November 29 2023 – A key milestone was reached in July 2023, when Member States of the International Maritime Organization (IMO), during its 80th Marine Environment Protection Committee (MEPC80) meeting, agreed on a revised greenhouse gas (GHG) strategy. Whereas the IMO’s initial strategy from 2018 set the industry on a path to decarbonise, the revised strategy now lays out a clearer pathway for an accelerated, large-scale shift to zero-emission fuels, which need to account for the majority of the sector’s energy use by 2040. This is a crucial step not only for shipping but for the global community as a whole.

Key takeaways

  1. Transition to zero-emission fuels: The International Maritime Organization’s (IMO) revised greenhouse gas emissions strategy sets critical targets that will require a significant and accelerated shift to zero-emission fuels. The strategy’s target of 70% (striving for 80%) reduction in absolute emissions would likely require the average ship to reduce its greenhouse gas (GHG) intensity by ~90% by 2040, when increased trade volumes are accounted for. More immediately, the strategy aims for 5-10% of the energy used in shipping in 2030 to have zero or near-zero GHG emissions. Both targets point to the need for substantial investments and development in zero-emission technologies within an ambitious timeline.

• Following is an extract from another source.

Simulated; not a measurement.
{"formula": "CaNi6B4", "space_group": "P-3m1", "property": "orbital make-up of the electronic states", "method": {"name": "r²SCAN, with Löwdin's projections of the states", "program": "our DFT code", "known_error": "In our tests on 61 crystals, our DFT code and VASP agreed within 0.05 eV on a centre and 1 point on a share nine times in ten, but another choice of orbitals often changes a share by 10 to 60% of itself, and typically moves a centre by 0.1 eV, or by 0.3 for an early metal's d and 0.7 for a metal's p."}, "notes": ["Our DFT code projects the states on free atoms' orbitals, made orthogonal by Löwdin's method, and our own script averages over energy, so counts and shares are approximate.", "A shell's centre is the mean energy of the middle 80% of its filled states, over all its element's atoms, and its marks are the means around their 10% and 90% points. Its count includes its share of the bonds, so a formally empty shell has one too.", "Energies are from the Fermi level, and states are counted down to −12 eV, or −17 for B 2p. A shell may have gaps between its marks, so its centre is a mean and needn't be a level. Weight in a distant band can pull a mark far out, and the centre too.", "Densities of states are of both spins, and are converged to about 5%, except beside narrow peaks and in dips. Those at the Fermi level are averaged over about 0.1 eV, so beside a steep edge they take in its tail.", "The rest of the states lies in shells that aren't named, such as most elements' outer s, or in no orbital, as between the atoms. Most metals' empty p shells aren't projected on, so their neighbours' counts and shares take in part of that weight.", "The empty d shell of Ca is projected on for the shares, and not for the counts.", "The d shell of Ca is wide enough to take in part of the neighbours' states, so its weight at the Fermi level can be too high."], "structure": {"cell": {"a": 5.57, "c": 4.793}, "sites": [["Ca", "1a", 0, 0, 0], ["Ni", "6i", 0.4786, 0.5214, 0.2519], ["B", "2d", "1/3", "2/3", 0.5667], ["B", "2d", "1/3", "2/3", 0.9337]], "relaxed_in": "r²SCAN", "starting_structure": "a guess, made by putting other elements into another crystal's structure, and relaxing or resizing it with learned potentials"}, "values": {"filled_shells": {"Ni 3d": {"electrons_per_atom": 8.8, "centre_eV": -2.08, "lower_mark_eV": -4.3, "upper_mark_eV": -0.7}, "B 2p": {"electrons_per_atom": 2.9, "centre_eV": -4.29, "lower_mark_eV": -7.8, "upper_mark_eV": -1.0}}, "states_at_the_fermi_level_per_eV_per_atom": 0.52, "mean_states_per_eV_per_atom_in_ranges_from_the_fermi_level": {"−1.5 to 0 eV": 1.27, "−0.3 to 0 eV": 0.84, "0 to 0.3 eV": 0.36, "0 to 1.5 eV": 0.29}, "shares_at_the_fermi_level_percent": {"Ni 3d": 64, "B 2p": 25, "Ca 3d": 2, "the rest": 8}, "states_at_the_fermi_level_per_eV_per_atom_of_its_element": {"Ca 3d": 0.14, "Ni 3d": 0.61, "B 2p": 0.36}}, "ground_state": {"method": "r²SCAN", "program": "our DFT code", "energy_above_hull_meV_per_atom": 89, "magnetic_order": "none"}, "notes_on_the_results": {"notes": ["Within 1.5 eV of the Fermi level the density of states, per eV and atom and averaged over about 0.1 eV, is highest (1.83) at −1.35 eV. It stays above half of that from −2.63 to −0.58 eV, which reaches beyond those 1.5 eV. Within 1.5 eV of the Fermi level it is lowest (0.23) at +0.65 eV."]}, "run_times": {"this_property": ["Our DFT code, r²SCAN single point with density of states, 2 runs (11 atoms, 8×8×8 k-mesh, 14×14×14 k-mesh for the density of states): 13 to 25 s each on 16 vCPUs.", "Of these, the runs added for the analysis of the shells (methods run: r²SCAN) used 6.7 vCPU-minutes.", "Of these, the runs added for the analysis of the Fermi level (methods run: r²SCAN) used 3.5 vCPU-minutes.", "A calculation may also rest on runs that weren't added for it."]}}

  2. Industry and policy measures: The adoption of mid-term measures in 2025, including a fuel standard and a GHG pricing mechanism, will be crucial. A combination of measures is essential to create certainty of demand for new fuels, and flexibly incentivise a rapid and equitable transition.
  3. Just and equitable transition: It’s important to ensure that the transition is just and equitable, leaving no one behind. This includes considering the impacts of measures on different countries and regions, as well as developing policy frameworks that address the opportunities and needs of the Global South.
  4. Public-private collaboration and industry action: Pilot projects, operational efficiency improvements, green shipping corridors require collaborations between industry and public authorities as well as researchers in paving the way for shipping’s energy transition.
  5. Fuel choices: Reaching the GHG reduction targets will require a mix of strategies, including improving energy efficiency and making specific fuel choices. Transition solutions now have a short window for commercial viability. The focus needs to be on scalable zero-emission fuels like e-ammonia, e-methanol, and green hydrogen, as these will need to make up the majority of the sector’s fuel use by the late 2030’s.
  6. Global implications and collaboration: The outcomes of the IMO’s strategy will impact the global shipping community. International collaboration, policy adoption, and technology development are crucial elements to meet the set targets.
  7. National and regional policy action: To ensure an energy transition aligned with the goals of the Paris Agreement, the strategy needs to be backed by ambitious national and regional policies, as well as industry initiatives to maximise investments in zero-emission shipping.
  8. Urgency and early action: While the industry has made progress in operational and technical efficiencies, achieving the 2030 and subsequent targets demands further innovation, investment, and collaboration for zero-emission fuels. Early adopters will play a crucial role in leading the way for the broader industry.